The firm recently expanded its global reach by adding analysts in Australia. "We've significantly built out our international research operations," Alderson says. "This has been a very deliberate, concerted, and strategic move. We now have more analysts outside the U.S. than inside the U.S." These resources have proved essential as the firm and its clients navigate the European debt crisis. Equity and debt analysts work together to understand the full impact of the crisis on regional and global financial systems, as well as on individual securities. Sovereign debt analysts, for example, assess the risk of default on bonds issued by southern European countries, the focus of the crisis. And financial analysts continually monitor the health of Europe's leading financial institutions, visiting them in person to determine whether they hold adequate amounts of capital and to gauge their exposure to nonperforming loans. Notes Mike Gitlin, the firm's director of fixed income, "The best way to mitigate risk in fixed income investments is through strong quantitative and credit research."
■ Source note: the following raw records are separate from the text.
| Formula | Space group | Case | Method | Remark | Surface energy [J/m2] |
|---|---|---|---|---|---|
| Li6Sr5(131) slab | Cmmm | - | r2SCAN meta-GGA | - | 0.40 |
| Mg3Fe8Cd | R3m | (10-17) surface | r2SCAN meta-GGA | - | 1.66 |
| Cu2ZnGeSe2S2(120) slab | Pmn21 | - | r2SCAN meta-GGA | - | 0.28 |
| In2BiSb | I-42d | (001) surface | r2SCAN+rVV10 | - | 0.57 |
| OsSbSe(010) slab | P21/c | - | r2SCAN+rVV10 | - | 1.45 |
| MgSi2 | P4332 | (110) surface | r2SCAN meta-GGA | perhaps lowered by a distortion | 0.43 |
| ScRhSi2(211) slab | Pnma | - | r2SCAN meta-GGA | - | 1.63 |
| Hf3Zr | P63/mmc | (11-20) surface | r2SCAN meta-GGA | - | 1.93 |
| Li3TbP2(01-11) slab | P-3m1 | - | r2SCAN meta-GGA | - | 0.74 |
| cubic GaMo4S8(100) slab | - | - | r2SCAN meta-GGA | - | 0.47 |
| Sr2La2MgZr3O12 | P1 | (010) surface | r2SCAN meta-GGA | - | 1.36 |
| LaPd3Se4(210) slab | Pm-3n | - | r2SCAN meta-GGA | - | 0.77 |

When the reaction Mo(PhEt)(PhEt·H)* + H2 → MoH(PhEt)(PhEt·H)* + H* (with that H on an atom that held the fragment) on amorphous SiO2 with 4.1 OH per nm², carrying the product of O-H* + Mo(PhEt)2 → O-Mo(PhEt)(PhEt·H)* (surface cell area 1.45 nm²) is calculated with r²SCAN+rVV10 (remark: not checked against measurements; a product has no bond to the surface, and might desorb; a structure isn't fully relaxed; one patch of a glass that a learned potential made; other bonds change too; the precursor's own reaction is doubtful; the slab has a lower form), the reaction energy from the separated reactants to the adsorbed products is -0.13 eV.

Simulation summary

## amorphous InGaZnO4, O atom (bonded to 3 In and 1 Ga; 3.75 Å from the defect) at interstitial H (charge -1; as a hydroxyl; nearest metals Zn at 2.4 Å, Ga at 2.4 Å, Zn at 2.7 Å, In at 3.1 Å and In at 3.3 Å)
DFT (r2SCAN) results
remark: not checked against measurements; a learned potential made the glass; metals trap two of the electrons, and in HSE06 such forms are almost never as stable as charge +1; includes a lasting rearrangement of the glass; without the cell's charged background, about 0.2 eV higher per unit of positive charge; with the core hole its sign may differ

Looking beyond the big picture
T. Rowe Price's research capabilities and long-term perspective have helped its funds weather—and even capitalize on—volatile markets. "During this financial crisis, some great companies have traded more on fear than on their company-specific underlying fundamentals," says Gitlin. "Working together, our analysts can assess the magnitude of the sovereign challenges and use that macroeconomic perspective to give them a better sense of the risk/reward ratio for individual companies."
That approach has helped the team identify some compelling investment opportunities. Alderson observes that several portfolio managers invested in select European financial stocks that were trading at deep discounts. "We place a very high emphasis on collaboration and teamwork. All of our analysts interact with their global counterparts to share best practices and try to get an edge on what's happening in their industries around the world," Alderson says. "Their work helps our portfolio managers make smart decisions, even in turbulent markets."